On Thursday, global markets suffered their worst single-day losses in months.The causes were many and the losses spanned the major economic zones. The sigh of relief that first heralded the end of the American debt crisis quickly gave way to a traditional American panic attack.
Japan intervened—massively—in the currency market for the first time in months to stem the yen’s rise. Switzerland, which also suffers from an abnormally strong currency, implemented a somewhat unorthodox strategy of cutting interest rates to zero in an effort to scare investors out of the country. European Commission President Jose Manuel Barroso openly maligned the eurozone’s newly improved bailout fund, calling for a “rapid reassessment.”
Each of these factors warrants a discussion of its own, but in STRATFOR’s opinion only the last—Barroso’s statement—is geopolitically critical.
The EU bailout mechanism is called the European Financial Stability Fund (EFSF). It was formed in 2010 in the aftermath of the first Greek bailout in order to assure markets that the Europeans had the institutions and the resources in place to deal with any future debt crisis. Since its inception, the EFSF has been used for three bailouts: Ireland, Portugal, and a second bailout of Greece in June. During Greece’s second bailout negotiations, the function of the EFSF was adjusted considerably. The fund was given more autonomy and wider discretion over the kinds of crises to which it can apply its funds. Most importantly, though, the Germans now have far more control over how the fund functions.
In STRATFOR’s opinion these shifts effectively end the threat of outright national defaults in Europe. Germany definitively decided that it will allow its wealth to underwrite the union, but only in exchange for political control over how its wealth is used. With these changes, the Germans have staked their claim to European leadership.
However, preventing defaults is not the same thing as avoiding bailouts, and here is where Barroso’s statements come into play. Barroso asserted that the EFSF suffers from two serious flaws, and STRATFOR agrees wholeheartedly.
The first problem is that the changes to the fund agreed to at the last summit must be ratified by eurozone governments (in most cases through parliamentary approval). However, enshrined in the laws of most EU states is a robust vacation benefit for workers—six weeks a year is common.
In Europe, August is vacation time. The plan for the new EFSF may be fully agreed to, but the fund cannot act in its new capacities until the various parliaments reconvene after their summer recesses. At present no European parliament has been called back for an emergency session to ratify the EFSF changes. (Incidentally, Barroso made his comments today while on vacation back home in Portugal.)
The second problem is the latest summit’s failure to formally increase the EFSF’s maximum funding above its current level of 440 billion euro. Many observers—particularly bond traders—are concerned that the rolling eurozone crisis will not end until it becomes crystal clear that the Europeans have allotted sufficient financial resources to stamp out any reasonable crisis.
The colloquial term in the financial world is on the crass side, so we’ll paraphrase it as “shove it” money: The idea being that the Europeans would be able to point to the stack of reserve cash as proof that no European state will be allowed to fail.
The Germans, as the ultimate guarantors of the European system, would prefer not to increase the EFSF’s funding level for three reasons.
First, the required volume would be astounding.

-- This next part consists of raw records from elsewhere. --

Q: What does ML-r2SCAN give for the (213) surface plane of titanium ruthenium oxide (Ti6RuO) [P-1]?
A: The surface energy per unit area is 2.18 J m⁻².

Task: estimate the ML-r2SCAN result for amorphous Sb26Lu60Se14 (remark: a learned potential made the glass).
Answer: static relative permittivity 17.2

Q: What does ML-r²SCAN on a learned potential's paths give for Rh_i migration in La-Sc-Rh compound LaSc2Rh [Pnma] (path: the easiest)?
A: The migration energy is 0.76 eV.

Task: estimate the ML-HSE06 result for F on O's site in C4H4O4Pb [P21/c] (remark: further charges may be stable).
Answer: (0/-) charge transition level above the VBM 3.62 eV

Q: What does ML-r²SCAN+rVV10 give for W(110) on B-ended VB2(0001) (aluminium diboride structure) (remark: this method failed a lab check)?
A: The W_sep is 5.74 J m⁻².

Task: estimate the ML-r²SCAN+rVV10 with HSE06 band edges result for R-3m RbSmO2(10-14) on Pnma Ca2Si(011) (remark: 4f levels left out).
Answer: ΔEv (RbSmO2 relative to Ca2Si) -4.03 eV

Q: What does ML-r2SCAN give for the (111) surface plane of lutetium osmium germanide (Lu4Os7Ge6) [Im-3m]?
A: The work function is 4.19 eV.

Q: What does ML-r2SCAN give for a-SiO2/PoO_x/a-HfO2 (remark: a learned potential made the glass; this method failed a lab check; the HfO2 is largely crystalline)?
A: The change in threshold voltage is -0.844 V.

Task: estimate the ML-r2SCAN result for Co4Zn2Hf2La2Li12K [Imm2].
Answer: estimated band gap 0.00 eV

Task: estimate the ML-r2SCAN result for Hf5Ge3 on ZnO(000-1).
Answer: interface energy -3.12 J m⁻²

Task: estimate the ML-r²SCAN+rVV10 with HSE06 band edges result for a HfSiS(001) [P4/nmm] contact on AgGaTe2(110) [I-42d] (remark: this method failed a lab check).
Answer: ΦBn 0.50 eV

Q: What does ML-r²SCAN and r²SCAN+rVV10 give for RaHgTe2 [I4/mcm]?
A: The ε(0) is 16.3.

Task: estimate the ML-r2SCAN result for ErYSeO6 [P212121] (remark: without LO-TO splitting).
Answer: highest phonon wavenumber at q = 0 (without LO–TO splitting) 775 cm^-1

Task: estimate the ML-r2SCAN result for LaPt2Cu [R-3m].
Answer: estimated band gap 0.00 eV

Q: What does ML-r²SCAN with HSE06 band edges give for Ta on Si's site in SiC [P63mc] (remark: further charges may be stable)?
A: The (+/0) charge transition level above the VBM is 2.33 eV.

Task: estimate the ML-r²SCAN with HSE06's shift result for a-Ga0.51Ge0.28Te0.21 (remark: a learned potential made the glass; this method failed a lab check).
Answer: estimated Tauc gap 0.63 eV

Right now the bond markets are treating Spain and Italy particularly badly. Bailing out the two of them would require at least an additional two trillion euro. Germany knows it will have to increase the EFSF’s war chest in time, but that much that fast is simply beyond the capacity of the German voter to support.
Second, in the German mind, any expansion of the EFSF should only be done in league with additional restrictions on borrowers’ actions. With the current revisions, Germany has seized de facto control of negotiations for bailouts, but those strictures were designed for smaller states and have yet to be tested.
The Italian economy is roughly seven times the size of Greece’s. Furthermore, the methods used to bring Greece to heel cannot be applied to a founding state of the European Union. If Germany is going to commit the massive resources required to bail out a major state, it will first want its political dominance codified, and it will want to test out the current system, which is still new and unused.
Finally and somewhat paradoxically, Germany reaps some benefit from the continuation of the crisis. So long as bond markets are pressuring EU states, those states are forced to come to Germany to humbly ask for assistance.
This assistance comes with a price that the Germans are now able to name. So long as the crisis does not spiral out of control, Germany actually needs the market pressure to steadily rewire the European architecture more to its liking. Berlin actually has a vested interest in keeping the crisis—and several EU states—on an aggressive simmer.